In her memoir, Winter Light, Grace Feuerverger movingly conveys the emotional burdens and scars that she endured as the child of two Holocaust survivors. Her story is both heart-wrenching and inspiring as she writes about her journey to move beyond the demons of her childhood to the light she found through the study and teaching of language and culture.
Grace Feuerverger was the second of three children born to Holocaust survivors. At the end of the Holocaust, Feuerverger’s mother miraculously gave birth to a son in 1945. A few years later in 1948, the family of three emigrated to Montreal, Canada. Feuerverger was born several years later, followed by her sister. From her earliest memories, Feuerverger recalls the trauma that lived within her parents brought on by the murder of nearly all of their family and the unimaginable horrors they experienced in a concentration camp. They were haunted by ghosts of their past. Feuerverger’ writes vividly about the ghosts that began to haunt her, painting an agonizingly painful picture of a child inheriting the trauma of her parents — parents who were too lost in their own trauma to provide Feuerverger with the love and emotional support she desperately needed. Instead, her trauma was compounded by a mother who seemingly took out her anger and sadness on Feuerverger. Every success Feuerverger experienced was met with ridicule or anger from her mother.
Her father, on the other hand, provided Feuerverger with occasional glimpses of the man he was before the Holocaust. During one of these times, he introduced Feuerverger to the library and the world of books. Those books would become her salvation and path through the trauma into light.

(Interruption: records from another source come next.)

Calculated properties

Compound & Symmetry & Case & Functional & Remark & Result \\
\hline
dissociation of gaseous Mo(CO)2(NO) into Mo(CO)2 and NO & - & - & CCSD(T)//ωB97X-D3(BJ) & not checked against measurements; some of this molecule's thresholds have a large triples correction; spin-contaminated; a ground state's spin is unsure & bond dissociation energy (BDE) at 0 K 2.85 eV \\
gas-phase electron-impact dissociative ionization W(CO)2(PH3) + e⁻ → PH3⁺ + W(CO)2 + 2e⁻ & - & - & PBE0-D3(BJ)//ωB97X-D3(BJ) & not checked against measurements & thermochemical threshold E_th(0 K) 11.80 eV \\
β-Si3N4 & P63/m & Sb on N's site, charge +1, spin 1/2, on the N site with 3 Si at a mean 1.74 Å, about Cs symmetry, nucleus: Sb with 3 Si at 2.41 to 2.61 Å and 2 N at 2.69 Å, part of the defect and with the most spin & DD-PBE0 on HSE06 geometries & this charge is never the stable one & C_Q(¹²¹Sb) -422 MHz; atomic spin population (Voronoi partitioning) 0.361 electrons \\
diffusion of the Cu self-interstitial along the metastable form of the Σ5 (310)[001] symmetric tilt grain boundary in θ-CuAl2 & - & - & PBEsol & not checked against measurements; metastable, as the host can rebuild around the defect & segregation energy referenced to the identical defect in bulk CuAl2 (negative values favor segregation) -1.20 eV \\
a 3-atom Pd cluster on bare NiSi(010), in the setting Pnma, whose b is the shortest axis & - & lowest form found, including any reaction with the surface & r²SCAN+rVV10 & this method missed its lab check; may include a change of the surface itself; it reacts with the surface, and a lower structure may well be missing; this method wrongly makes the bulk metal magnetic; the thin slab distorts; the surface is metastable, as it has a lower form & energy per atom relative to the bulk metal -1.01 eV \\
nickel monoaluminide (NiAl) & Pm-3m, #221 & Mg_Ni & r²SCAN + defect scattering theory & not checked against measurements & specific residual resistivity (dilute limit) 3.10 μΩ cm per at.% \\
GaN (10-10) facet with one Ga–NH2 bond per top Ga and one N–H bond per top N & - & reaction N-GaMe2* + NH2 → N-GaMe(CH2)* + NH3 (hydrogen abstraction by a radical; following N-H* + GaMe3 → N-GaMe2* + CH4; the grafted Ga is bonded to one N and one NH2 of the surface), A_cell = 0.99 nm² & r²SCAN+rVV10 & - & TS bond length of the new N-H bond 1.38 Å; saddle-point distance R(C···H) of the bond broken in the reaction 1.25 Å; imaginary wavenumber of the transition state (lower limit) 1061 cm-1 \\
zinc-blende GeSi & F-43m & Zr on Ge's site, ordered model, neutral, Zr relaxed off the site, 1e20 defects/cm³ & HSE06 (partly with r²SCAN force constants) + T-matrix and Boltzmann transport & the same calculation in r2SCAN missed its lab check; from a small supercell, whose images affect the defect strongly; the real, disordered material conducts heat much less well & lattice thermal conductivity reduction at 300 K 67 %; increase in inverse thermal conductivity at 300 K 16 m K/kW \\
cubic diamond (carbon) & - & Cd_C & HSE06 & not converged with the cell's size; the host's gap may be too narrow & trap level E_t − E_v (-1/-2) 3.49 eV; trap depth E_c − E_t (-1/-2) 1.81 eV \\
amorphous In-Ga-Zn oxide (In:Ga:Zn = 1:2:1) & - & Ga atom (bonded to 4 O; 3.53 Å from the defect) at an O vacancy (charge +2; the missing O was bonded to 2 Ga and 1 Zn; nearest metals Zn at 2.2 Å, Ga at 2.3 Å, Ga at 2.6 Å, Zn at 3.3 Å and Zn at 3.5 Å) & r²SCAN & such values missed their lab check; a learned potential made the glass & C_Q(⁷¹Ga) -19.3 MHz; electric field gradient asymmetry parameter 0.85 \\
clean (110) surface of molybdenum & - & reaction [C4H7O]* + Ru(EtCp)2 → EtCp* + [C4H7O]Ru(EtCp)* (Ru(EtCp)2 = bis(ethylcyclopentadienyl)ruthenium) at a full inhibitor layer of butanal (bound by butanal → C4H7O* + ½ H2; 5.9 per nm²), less one molecule per cell,, in-plane cell area 1.54 nm² & rev-vdW-DF2//r²SCAN+rVV10 & not checked against measurements; from a constrained structure, not a true saddle & apparent activation energy relative to the separated reactants 5.81 eV; activation energy from the adsorbed state 6.42 eV \\
Hf0.5Zr0.5O2 in the tetragonal P42/nmc phase with 6.25% silicon substitution on the cation sublattice & - & coherent with the (001) plane of the polar phase at -2% biaxial strain, in its own most stable orientation, one SQS supercell (Hf15Zr15Si2O64) & r²SCAN & not checked against measurements; the tetragonal cell is distorted, and is tetragonal only on average & pseudocubic lattice parameter, shortest axis 4.934 Å; b_pc (a_pc ≤ b_pc ≤ c_pc) 5.213 Å; longest pseudocubic lattice parameter 5.251 Å \\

Her love of books flourished once she went to school, leading to a love of language and culture, where she ultimately found a home as a professor at the University of Toronto. Through prose that often reads like poetry, Feuerverger takes the reader on a journey through the people, places and experiences that opened her up to a different way of moving past the trauma — one filled with life, love, and light.
Feuerverger’s journey towards healing will resonate deeply with others suffering from generational trauma. While the experiences of those dealing with the Holocaust’s legacy are deeply personal, her story provides hope that out of the trauma, a place of inner solace can be found.